Tuesday, January 17, 2006

Freedom and fear

"Fear drives out reason. Fear suppresses the politics of discourse and opens the door to the politics of destruction. Justice Brandeis once wrote: "Men feared witches and burnt women."

"The founders of our country faced dire threats. If they failed in their endeavors, they would have been hung as traitors. The very existence of our country was at risk.

"Yet, in the teeth of those dangers, they insisted on establishing the Bill of Rights.

"Is our Congress today in more danger than were their predecessors when the British army was marching on the Capitol? Is the world more dangerous than when we faced an ideological enemy with tens of thousands of missiles poised to be launched against us and annihilate our country at a moment's notice? Is America in more danger now than when we faced worldwide fascism on the march-when our fathers fought and won two World Wars?

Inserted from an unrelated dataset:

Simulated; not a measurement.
{"formula": "MnRh2S4", "space_group": "Fd-3m", "property": "surface energy and band edges", "of": {"face": "(1 1 1)", "terminations": ["Rh, with Mn at 0.72 Å beneath it as cut", "Mn, with 3 S at 0.80 Å beneath it as cut"]}, "method": {"name": "r²SCAN on a slab, with HSE06 for the band edges that are marked so", "program": "dft"}, "notes": ["The cut breaks 6.9 Rh–S (2.38 Å) and 4.6 Mn–S (2.40 Å) bonds per nm², for the two new faces together.", "The slab's two sides differ, so its energy and stress are their means, and any pair of numbers is in the order of the terminations.", "The slab is bare and stoichiometric. A learned potential (PET-OMat) chose its cut and starting positions, from which r²SCAN relaxed it, with its middle held.", "The remaining notes are on the crystal's structure and ground state.", "r²SCAN can choose the wrong magnetic order, or give one to a crystal that really has none."], "caution": "Some of these results are doubtful; see the notes after them.", "values": {"mean_surface_energy_J_per_m2": null, "ionisation_energy_eV": null, "electron_affinity_eV": null}, "structure": {"origin_choice": 2, "cell": {"a": 10.012}, "sites": [["Mn", "8a", 0.125, 0.125, 0.125], ["Rh", "16d", 0.5, 0.5, 0.5], ["S", "32e", 0.2631, 0.2631, 0.2631]], "relaxed_in": "r²SCAN", "starting_structure": "a calculated one from the Alexandria database", "slab": {"atoms": 42, "thickness_A": 17.3, "surface_cell": {"a": 7.08, "b": 7.08, "gamma": 120.0}}}, "ground_state": {"method": "r²SCAN", "program": "dft", "energy_above_hull_meV_per_atom": 0, "magnetic_order": "antiferromagnetic"}, "notes_on_the_results": {"notes": ["The slab, or the cell that it's set against, may not have kept the crystal's state of spins and orbitals, since the slab has under a quarter of that cell's gap. So its figures are unreliable, and none is given as a value.", "The remaining notes are on the crystal's structure and ground state.", "Without a U, the gap in r²SCAN of a compound with moments on an open d shell can be several times too narrow."], "on_the_method": {"known_error": "None applies, since it gives no value."}}, "run_times": {"this_property": ["The learned potential PET-OMat, first guess at the structure, which DFT may not use (14 atoms): 14 s on 4 vCPUs (AMD EPYC).", "The learned potential PET-OMat, screening and relaxations of candidate slabs, 3 runs (at most 96 atoms): from 1.7 min (1 face) to 5.6 min (7 faces) on 16 vCPUs (AMD EPYC), summing to 9.7 min.", "r²SCAN single point, 24 runs (spin-polarised): from 23 s (28 atoms, 56 k-points) to 8.8 min (112 atoms, 32 k-points, cell with vacuum) on 16 vCPUs (AMD EPYC), summing to 71 min.", "r²SCAN single point, 4 runs (spin-polarised): from 30 s (14 atoms, 112 k-points) to 70 s (14 atoms, 120 k-points) on 4 vCPUs (AMD EPYC), summing to 3.1 min.", "r²SCAN relaxation in a fixed cell, 12 runs (spin-polarised, cell with vacuum): from 33 s (28 atoms, 36 k-points, 3 steps) to 8.6 min (84 atoms, 18 k-points, 6 steps) on 16 vCPUs (AMD EPYC), summing to 43 min.", "r²SCAN single point with band energies, 4 runs (spin-polarised, cell with vacuum): from 80 s (42 atoms, 64 k-points, bands at 7 k-points) to 14 min (112 atoms, 32 k-points, bands at 14 k-points) on 16 vCPUs (AMD EPYC), summing to 34 min.", "r²SCAN single point with band energies, 2 runs (14 atoms, bands at 1 k-point, spin-polarised): 10 s (4×4×4 k-mesh) and 13 s (3×3×3 k-mesh) on 4 vCPUs (AMD EPYC).", "HSE06 single point with band energies (14 atoms, 3×3×3 k-mesh, bands at 2 k-points, spin-polarised): 26 s on 16 vCPUs (AMD EPYC).", "HSE06 single point, 4 runs (spin-polarised, cell with vacuum): from 7.4 min (42 atoms, 6 k-points) to 21 min (84 atoms, 6 k-points) on 16 vCPUs (AMD EPYC), summing to 48 min.", "Together these used 55 vCPU-hours.", "These runs were for 5 cuts of its faces together."]}}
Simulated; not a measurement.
{"material": "amorphous Si₀.₉Ho₀.₁O₁.₉₅ on GaN", "family": "amorphous insulators on GaN and silicon carbide", "design": {"channel": "GaN", "host": "Si", "guest": "Ho", "share": 0.1, "nitrogen": 0}, "what": "one cell of amorphous Si₀.₉Ho₀.₁O₁.₉₅", "formula": "Ho4O76Si35", "method": "Quenched from the melt with the learned potential PET-MAD, which also gave the vibrations, and relaxed with its cell in r²SCAN (our DFT code). The gap with vibrations is from one snapshot, so its difference from the gap at rest is noisy. A gap is at Γ. It passes over one filled level for every 20 anions, and up to as many empty ones that are spread over fewer than ten atoms. The optical permittivity is from r²SCAN in VASP.", "check_against_measurements": {"summary": "Barriers for holes were compared with 18 photoemission values from three groups, mostly of simple oxides on GaN. A change of insulator within one group's values was 0.63 eV off, against 1.03 eV for predicting no change, but among the metal oxides alone it was hardly better than predicting no change. Barriers for electrons failed the same check (1.6 eV off, no better than no change), and oxynitrides, the interface's own dipole and the other properties are unchecked.", "properties": {"barrier for holes": {"bar": "missed, with an error in a change of 0.63 eV, where 0.5 was allowed and predicting no change gives 1.03", "least_change_taken_as_resolved": "0.65 eV"}}, "failed": {"barrier for electrons": "an error in a change of 1.63 eV, against a bar of 0.50 and 1.60 for predicting no change"}}, "known_limit": "Against 12 measured cases on GaN and SiC, ten of this method's conduction edges were within about 0.8 eV, as often high as low. MgO's was about 3 eV too low, and that of an oxide of Al and Ti 1.5 eV too high. So a change in the barrier for electrons between insulators was no better than predicting none. Where our DFT code holds a lanthanide's 4f shell in the core, it uses pslibrary's PAW files with an added f projector. That projector was set by agreement with VASP, so a repeat in VASP isn't wholly independent.", "caveats": ["The learned potential treated Ho as Y. DFT has Ho with its 4f shell in the core, so the edges leave out any 4f levels.", "By our own rule, a cell is partly crystallised if its cations' strongest Bragg peak is over half a perfect crystal's. Glassy ones have 0.15 to 0.4 of it, and some lie between.", "The hybrid's gaps of these glasses can miss those of real films by about 2 eV either way. Silica's is 9.9 eV against a measured 8.9 (Afanas'ev and Stesmans, 2000), and MgO's barriers on GaN are 2.3 eV for holes and 0.1 for electrons, against a measured 1.2 and 2.8 (Supardan and colleagues, 2019)."], "quench_ps": 13.8, "partly_crystallised": false, "density_g_cm3": 2.765, "optical_permittivity_zz": 2.264, "gap_ev": {"r2scan": 5.053, "hse06": 6.081, "dielectric_dependent_pbe0": 8.734, "dielectric_dependent_pbe0_with_vibrations": 8.526}, "cations": {"Ho": {"anions_around": 6.25, "median_bond_angstrom": 2.269}, "Si": {"anions_around": 4.029, "median_bond_angstrom": 1.624}}, "largest_force_left_ev_angstrom": 0.051, "structure_from_learned_potential": {"lattice_angstrom": [[12.02, 0.0, 0.0], [0.0, 12.02, 0.0], [0.0, 0.0, 12.02]], "sites_fractional": [["O", 0.876, 0.1239, 0.9081], ["Ho", 0.1249, 0.2151, 0.7756], ["O", 0.7936, 0.9797, 0.6982], ["O", 0.7609, 0.2468, 0.7451], ["Si", 0.116, 0.3784, 0.5893], ["O", 0.6438, 0.9308, 0.8429], ["Si", 0.9088, 0.7571, 0.9233], ["O", 0.8323, 0.6509, 0.8879], ["Si", 0.5975, 0.9195, 0.9699], ["O", 0.8849, 0.3099, 0.3658], ["O", 0.4717, 0.9631, 0.9777], ["Si", 0.5007, 0.7199, 0.0579], ["O", 0.9497, 0.2173, 0.1747], ["Si", 0.6184, 0.0959, 0.1354], ["O", 0.0755, 0.6185, 0.3599], ["O", 0.6774, 0.104, 0.2559], ["Si", 0.1168, 0.8444, 0.7986], ["Si", 0.3987, 0.2253, 0.3824], ["O", 0.6776, 0.0227, 0.4601], ["Si", 0.3771, 0.8369, 0.2439], ["O", 0.2867, 0.8829, 0.5405], ["O", 0.3136, 0.4544, 0.2719], ["O", 0.4943, 0.9307, 0.5755], ["O", 0.1914, 0.3823, 0.6981], ["O", 0.4684, 0.4715, 0.9053], ["Si", 0.0356, 0.7476, 0.3633], ["O", 0.6036, 0.7882, 0.0028], ["O", 0.6909, 0.2345, 0.4364], ["Si", 0.1861, 0.8014, 0.5676], ["O", 0.0661, 0.7975, 0.2268], ["O", 0.5836, 0.391, 0.6987], ["Si", 0.8379, 0.6363, 0.3641], ["O", 0.49, 0.0829, 0.145], ["O", 0.8746, 0.5757, 0.478], ["O", 0.8069, 0.3843, 0.5543], ["O", 0.2551, 0.2925, 0.8846], ["O", 0.0428, 0.4074, 0.2568], ["Si", 0.6276, 0.5431, 0.4084], ["Si", 0.3842, 0.0225, 0.0677], ["O", 0.395, 0.7278, 0.9744], ["O", 0.5079, 0.5386, 0.3478], ["Si", 0.3612, 0.6268, 0.572], ["Si", 0.1698, 0.712, 0.1655], ["O", 0.4295, 0.554, 0.6718], ["Ho", 0.8626, 0.0949, 0.0825], ["Si", 0.9867, 0.2843, 0.281], ["O", 0.6095, 0.5473, 0.5435], ["O", 0.8429, 0.8728, 0.9009], ["O", 0.1889, 0.7502, 0.0409], ["O", 0.8062, 0.3242, 0.9413], ["O", 0.0092, 0.4554, 0.598], ["Si", 0.6256, 0.2696, 0.7488], ["O", 0.2852, 0.1834, 0.4484], ["O", 0.8959, 0.5716, 0.2576], ["Si", 0.8561, 0.2399, 0.8438], ["Si", 0.1648, 0.2425, 0.451], ["O", 0.2692, 0.9712, 0.9943], ["O", 0.4413, 0.7252, 0.5345], ["O", 0.1081, 0.8489, 0.6655], ["O", 0.1052, 0.8059, 0.458], ["Si", 0.4161, 0.857, 0.5043], ["Si", 0.2681, 0.7113, 0.9354], ["O", 0.5985, 0.269, 0.883], ["Si", 0.3316, 0.3534, 0.1818], ["Si", 0.1461, 0.0072, 0.9724], ["O", 0.0209, 0.7644, 0.8482], ["O", 0.0835, 0.214, 0.3499], ["O", 0.501, 0.1416, 0.3915], ["O", 0.6393, 0.5922, 0.7606], ["O", 0.6362, 0.4136, 0.0445], ["O", 0.7018, 0.4372, 0.3719], ["O", 0.6735, 0.9941, 0.0592], ["O", 0.4318, 0.3928, 0.1042], ["Si", 0.7717, 0.3384, 0.4312], ["Si", 0.5145, 0.4695, 0.0289], ["O", 0.239, 0.6795, 0.6043], ["O", 0.3414, 0.9479, 0.1792], ["O", 0.4304, 0.3494, 0.4288], ["O", 0.9023, 0.7574, 0.3682], ["O", 0.5613, 0.1766, 0.6832], ["Si", 0.244, 0.23, 0.003], ["O", 0.1019, 0.2334, 0.5774], ["Si", 0.9785, 0.867, 0.1296], ["Ho", 0.6315, 0.0242, 0.6292], ["O", 0.9735, 0.284, 0.7945], ["Si", 0.3948, 0.4705, 0.3794], ["O", 0.1097, 0.5915, 0.1604], ["Si", 0.8808, 0.4929, 0.583], ["O", 0.7565, 0.7696, 0.7286], ["O", 0.2364, 0.7963, 0.835], ["O", 0.8864, 0.9408, 0.1821], ["O", 0.3327, 0.5407, 0.4744], ["Si", 0.7657, 0.6415, 0.7679], ["O", 0.1356, 0.1457, 0.9711], ["O", 0.2727, 0.7429, 0.2452], ["Si", 0.6804, 0.3041, 0.9841], ["O", 0.2256, 0.3206, 0.1024], ["O", 0.3595, 0.2441, 0.2549], ["O", 0.4762, 0.7764, 0.1772], ["O", 0.1082, 0.9747, 0.8439], ["Si", 0.5691, 0.5201, 0.6703], ["O", 0.1741, 0.3792, 0.4667], ["O", 0.9436, 0.7601, 0.0541], ["Ho", 0.3197, 0.457, 0.8179], ["O", 0.7038, 0.6474, 0.3632], ["O", 0.2416, 0.5874, 0.8981], ["Si", 0.0288, 0.5387, 0.2571], ["O", 0.3449, 0.1524, 0.0354], ["O", 0.0539, 0.956, 0.0573], ["O", 0.5301, 0.5924, 0.0811], ["Si", 0.766, 0.8921, 0.79], ["O", 0.416, 0.8623, 0.3688], ["O", 0.8408, 0.5598, 0.6912], ["Si", 0.6372, 0.1207, 0.3856], ["O", 0.6848, 0.2001, 0.0735]]}, "structure_after_r2scan": {"lattice_angstrom": [[11.848, -0.082, -0.166], [-0.082, 11.982, -0.047], [-0.166, -0.047, 12.096]], "sites_fractional": [["O", 0.8704, 0.1238, 0.9062], ["Ho", 0.1258, 0.2148, 0.7697], ["O", 0.7891, 0.9818, 0.7037], ["O", 0.7525, 0.2405, 0.7416], ["Si", 0.1187, 0.3761, 0.5859], ["O", 0.641, 0.9255, 0.8496], ["Si", 0.9103, 0.7568, 0.9225], ["O", 0.8315, 0.6496, 0.8871], ["Si", 0.5968, 0.9188, 0.9748], ["O", 0.8816, 0.3097, 0.366], ["O", 0.4694, 0.9607, 0.9822], ["Si", 0.5043, 0.7208, 0.0714], ["O", 0.9421, 0.2193, 0.1721], ["Si", 0.622, 0.1049, 0.1326], ["O", 0.0792, 0.6215, 0.3597], ["O", 0.6818, 0.1176, 0.2535], ["Si", 0.1187, 0.8411, 0.7993], ["Si", 0.3955, 0.2231, 0.3787], ["O", 0.6746, 0.014, 0.4464], ["Si", 0.3807, 0.8418, 0.2493], ["O", 0.2948, 0.8847, 0.553], ["O", 0.3076, 0.4527, 0.2693], ["O", 0.5094, 0.9254, 0.5831], ["O", 0.1958, 0.3786, 0.6953], ["O", 0.4643, 0.4744, 0.9175], ["Si", 0.0394, 0.7507, 0.3621], ["O", 0.6061, 0.7898, 0.0145], ["O", 0.6939, 0.2263, 0.4482], ["Si", 0.19, 0.8027, 0.5699], ["O", 0.0676, 0.8003, 0.2266], ["O", 0.5744, 0.3868, 0.6957], ["Si", 0.8391, 0.6363, 0.3636], ["O", 0.4924, 0.0905, 0.1429], ["O", 0.8785, 0.5762, 0.4768], ["O", 0.8085, 0.3855, 0.5557], ["O", 0.2544, 0.2956, 0.8808], ["O", 0.0416, 0.4072, 0.2597], ["Si", 0.6258, 0.5395, 0.4077], ["Si", 0.3836, 0.0246, 0.0687], ["O", 0.3947, 0.7256, 0.9887], ["O", 0.5038, 0.5383, 0.3461], ["Si", 0.3608, 0.626, 0.5692], ["Si", 0.1698, 0.713, 0.1655], ["O", 0.4286, 0.5537, 0.6698], ["Ho", 0.8641, 0.0909, 0.0776], ["Si", 0.9815, 0.2844, 0.2804], ["O", 0.6083, 0.5429, 0.5417], ["O", 0.8458, 0.8734, 0.9], ["O", 0.1855, 0.7491, 0.0411], ["O", 0.8077, 0.3284, 0.9316], ["O", 0.0145, 0.4568, 0.5963], ["Si", 0.6159, 0.2661, 0.748], ["O", 0.2834, 0.1785, 0.4448], ["O", 0.8941, 0.5706, 0.2583], ["Si", 0.8535, 0.2378, 0.839], ["Si", 0.1622, 0.2381, 0.4492], ["O", 0.2633, 0.9716, 0.0012], ["O", 0.4425, 0.7235, 0.5306], ["O", 0.1092, 0.8437, 0.6665], ["O", 0.112, 0.8118, 0.4564], ["Si", 0.4224, 0.8579, 0.5098], ["Si", 0.2678, 0.7101, 0.9401], ["O", 0.5946, 0.2728, 0.8815], ["Si", 0.3318, 0.3526, 0.1805], ["Si", 0.1409, 0.0091, 0.9706], ["O", 0.0221, 0.7604, 0.8481], ["O", 0.0777, 0.2099, 0.3476], ["O", 0.5005, 0.1414, 0.3863], ["O", 0.6416, 0.5862, 0.7573], ["O", 0.6437, 0.4181, 0.0437], ["O", 0.6945, 0.4293, 0.3736], ["O", 0.6758, 0.9997, 0.0608], ["O", 0.4417, 0.3903, 0.1157], ["Si", 0.7705, 0.3354, 0.4345], ["Si", 0.5184, 0.4711, 0.0387], ["O", 0.2393, 0.6785, 0.6023], ["O", 0.347, 0.9518, 0.1823], ["O", 0.428, 0.3481, 0.4258], ["O", 0.9044, 0.7584, 0.3673], ["O", 0.548, 0.1712, 0.6841], ["Si", 0.2444, 0.2322, 0.9971], ["O", 0.1004, 0.2308, 0.574], ["Si", 0.9774, 0.8685, 0.1295], ["Ho", 0.6417, 0.0369, 0.616], ["O", 0.9715, 0.278, 0.7873], ["Si", 0.3905, 0.4693, 0.3777], ["O", 0.1078, 0.5917, 0.1617], ["Si", 0.8849, 0.4957, 0.5822], ["O", 0.7538, 0.7697, 0.7287], ["O", 0.2404, 0.7965, 0.8396], ["O", 0.8847, 0.9403, 0.1817], ["O", 0.3298, 0.5385, 0.4725], ["Si", 0.7675, 0.6414, 0.7651], ["O", 0.133, 0.1476, 0.9642], ["O", 0.2755, 0.7456, 0.2456], ["Si", 0.6836, 0.3091, 0.98], ["O", 0.2265, 0.3234, 0.095], ["O", 0.3519, 0.241, 0.2523], ["O", 0.4829, 0.7803, 0.1892], ["O", 0.1053, 0.9712, 0.8432], ["Si", 0.5673, 0.516, 0.666], ["O", 0.175, 0.3754, 0.4647], ["O", 0.945, 0.7601, 0.0534], ["Ho", 0.3207, 0.4594, 0.8181], ["O", 0.7032, 0.6432, 0.3636], ["O", 0.2404, 0.5867, 0.8976], ["Si", 0.0288, 0.5389, 0.258], ["O", 0.3462, 0.1541, 0.0289], ["O", 0.0466, 0.9622, 0.0556], ["O", 0.5354, 0.5934, 0.0947], ["Si", 0.7609, 0.8922, 0.7923], ["O", 0.4142, 0.871, 0.3758], ["O", 0.8466, 0.565, 0.6884], ["Si", 0.6377, 0.119, 0.3802], ["O", 0.6897, 0.2053, 0.0684]]}, "run_times": ["r²SCAN and HSE06 on the channel's crystal in our DFT code (4 atoms): 11 s on 16 vCPUs (Intel Xeon).", "melt, quench and vibrations of the glass with PET-MAD, 6 runs (115 atoms): 1,109 to 2,383 s each on 4 vCPUs (AMD EPYC, Intel Xeon).", "r²SCAN relaxation of the glass in our DFT code, 6 runs (115 atoms): 134 to 605 s each on 16 vCPUs (AMD EPYC, Intel Xeon).", "levels of the glass in our DFT code, once with HSE06 and twice with dielectric-dependent PBE0, 6 runs (115 atoms): 195 to 886 s each on 16 vCPUs (AMD EPYC, Intel Xeon).", "melt and quench of the insulator on the channel with PET-MAD, 10 runs (295 atoms): 1,285 to 1,988 s each on 16 vCPUs (AMD EPYC, Intel Xeon).", "r²SCAN relaxation of the stack in our DFT code, 10 runs (385 atoms): 460 to 963 s each on 16 vCPUs (AMD EPYC, Intel Xeon)."]}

"It is simply an insult to those who came before us and sacrificed so much on our behalf to imply that we have more to be fearful of than they. Yet they faithfully protected our freedoms and now it is up to us to do the same."

-- Al Gore, January 16, 2006

2 comments:

Okolo said...

Gore was on fire.

Cliff said...

Good post.

We think too short term. I mean, we think that the age we are living right now is so dangerous. Disasters, war, terrorist. But throughout history, it is never a paradise. The world wars, Cold war, the epidemic during world war I.

The only constant I see is that there is always disasters and men must always face them against their own fear.